Description
🎯 Goal (What & Why)
Base model configs are currently split into architecture/non-architecture. This is a legacy behaviour that was introduced as a stopgap solution for:
- Loading pretrained configs while allowing changes in parameters that support it.
- Marking a subset of the parameters as essential to a model, which absolutely need to be kept fixed when loading a pretrained model (i.e. changing it would cause a crash or otherwise break the model).
(1) Is made obsolete by #211, and will become irrelevant after #231. (2) On the other hand needs a replacement. Ignoring the problem is not recommended because it would make the loading of pretrained checkpoints unsafe, causing cryptic crashes and unexpected breakdown. My suggestion (which I've been planning for a while) would be to replace the hard class split by a simple field descriptor, i.e. something like field hints. This would address the issue with relatively low added complexity (and could be made opt-in, ex. for experimental models).
🚀 Execution Plan
(This section may start as an incomplete draft but must be defined before implementation begins.)
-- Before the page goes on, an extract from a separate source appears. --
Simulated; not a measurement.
{"formula": "Cs2AgTaS4", "space_group": "Fddd", "property": "large polarons", "method": {"name": "r²SCAN+rVV10, by Fröhlich's model and Feynman's solution of it, from the band masses, the Born charges and the vibrations at Γ, with the response to a field in r²SCAN", "program": "dft", "known_error": "In our tests on six simple semiconductors and halides, the electrons' coupling lay within 20% of the value that follows from measurements in five (listed by Devreese, arXiv:cond-mat/0004497) and was half of it in CuCl (whose measured phonon we took from memory), and holes, edges of d or f bands and compounds of Pb, Bi or Po weren't tested."}, "notes": ["Spin–orbit coupling is left out. Where an edge is made of the levels of Ta, other than s levels, it can change that carrier's mass severalfold, and the other values change with the mass.", "Masses are in electron masses, at the polar phonons' energy from each band edge, and α is the Fröhlich coupling. The model leaves out short-range forces, which can trap a carrier whatever its α.", "Here k is in the reciprocal vectors of the cell that is given.", "The remaining notes are on the crystal's structure and ground state.", "r²SCAN+rVV10 puts Cu's and Ag's filled d levels too high, so such a compound's gap is typically 0.6 to 1.1 eV too narrow, and can close."], "caution": "Some of these results are doubtful; see the notes after them.", "structure": {"origin_choice": 2, "cell": {"a": 5.954, "b": 14.031, "c": 24.372}, "sites": [["Cs", "16g", 0.125, 0.125, 0.4452], ["Ag", "8a", 0.125, 0.125, 0.125], ["Ta", "8b", 0.125, 0.125, 0.625], ["S", "32h", 0.0907, 0.2789, 0.9297]], "relaxed_in": "r²SCAN+rVV10", "starting_structure": "a measured one from the Crystallography Open Database"}, "values": {"electron_frohlich_coupling": null, "electron_polaron_binding_meV": null, "electron_polaron_mass_m_e": null, "hole_frohlich_coupling": null, "hole_polaron_binding_meV": null, "hole_polaron_mass_m_e": null, "mean_longitudinal_polar_phonon_meV": null}, "ground_state": {"method": "r²SCAN+rVV10", "program": "dft", "energy_above_hull_meV_per_atom": 0, "magnetic_order": "none"}, "notes_on_the_results": {"notes": ["A polar vibration is so soft that the coupling depends on small errors in the forces. The lowest polar one lies at 40 cm⁻¹, and its kinetic energy is 85% Cs and 11% Ag. Adding (2.5 meV)² to the square of each vibration's energy changes the coupling by more than our limit of 8%.", "ε∞ is 3.79 and ε₀ is 6.24, and 1/ε∞ − 1/ε₀, as a mean over directions, is 0.104. The longitudinal polar modes that screen most lie between 5 and 52 meV. One mean stands for them only roughly. Of all this, only ε∞ counts as a value.", "Electrons, at a point near k = (0, 0.83, 0): the conductivity mass is 1.1, and α uses ⟨√m⟩² = 1.1. Summed over the polar modes, α is 3.57, and with a mean phonon of 15 meV the length √(ħ/2mω) is 15.0 Å. The polaron is bound by 57.2 meV, and its mass is 2.5. At 0.37 Å⁻¹ from this edge the band is still within 0.04 eV of it, where even the heaviest fitted mass would put it 0.35 eV away. So the band is flatter along that way than the model takes it to be, or has another valley there, and these carriers' values are rough. Another valley at a point near k = (0.45, 0, 0), 0.10 eV further from the gap, is left out. None of these numbers for the electrons counts as a value, since they rest on that soft vibration.", "Holes, at a point near k = (0.51, 0, 0.05): the conductivity mass is 2.0, and α uses ⟨√m⟩² = 2.3. Summed over the polar modes, α is 5.14, and with a mean phonon of 15 meV the length √(ħ/2mω) is 10.5 Å. The polaron is bound by 84.6 meV, and its mass is 44. With the band's anisotropy, the coupling is taken to add to the polaron's mass as α = 7.53 would in a round band. By direction and band, the masses run from about 0.77 to 8.0 or more, so one mass stands for them only roughly. The polaron's mass is unsure, since at so strong a coupling it rises steeply with any error in α, and the carrier may trap itself. None of these numbers for the holes counts as a value, since they rest on that soft vibration.", "The lowest vibration at Γ, at 15 cm⁻¹, is too near zero to tell whether the crystal would distort."]}, "run_times": {"this_property": ["r²SCAN+rVV10 finite-difference Γ-point phonons with their ground state (16 atoms, 48 k-points): 2.7 min on 16 vCPUs (Intel Xeon).", "r²SCAN DFPT permittivity and Born charges with their ground state (16 atoms, 48 k-points, further k-points of its own for the field's response): 20 s on 16 vCPUs (AMD EPYC).", "r²SCAN+rVV10 single point with band energies, 4 runs (16 atoms, 20 k-points): from 5 s (bands at 15 k-points) to 18 s (bands at 99 k-points) on 16 vCPUs, summing to 48 s.", "r²SCAN+rVV10 single point with band energies, 3 runs (16 atoms, 20 k-points): from 12 s (bands at 1 k-point) to 19 s (bands at 7 k-points) on 4 vCPUs (Intel Xeon), summing to 49 s.", "Together these used 64 vCPU-minutes."]}}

Step 1: What is the smallest working version?
(Describe the simplest way to implement this feature with minimal effort.)
Step 2: What additional optimizations are possible (but optional)?
(List potential refinements that can be added in later PRs if needed.)
📌 Acceptance Criteria (Must-Haves for Completion)
- The feature must be functional and tested.
- The implementation must be documented in practical terms.
- The PR must include a performance/impact summary.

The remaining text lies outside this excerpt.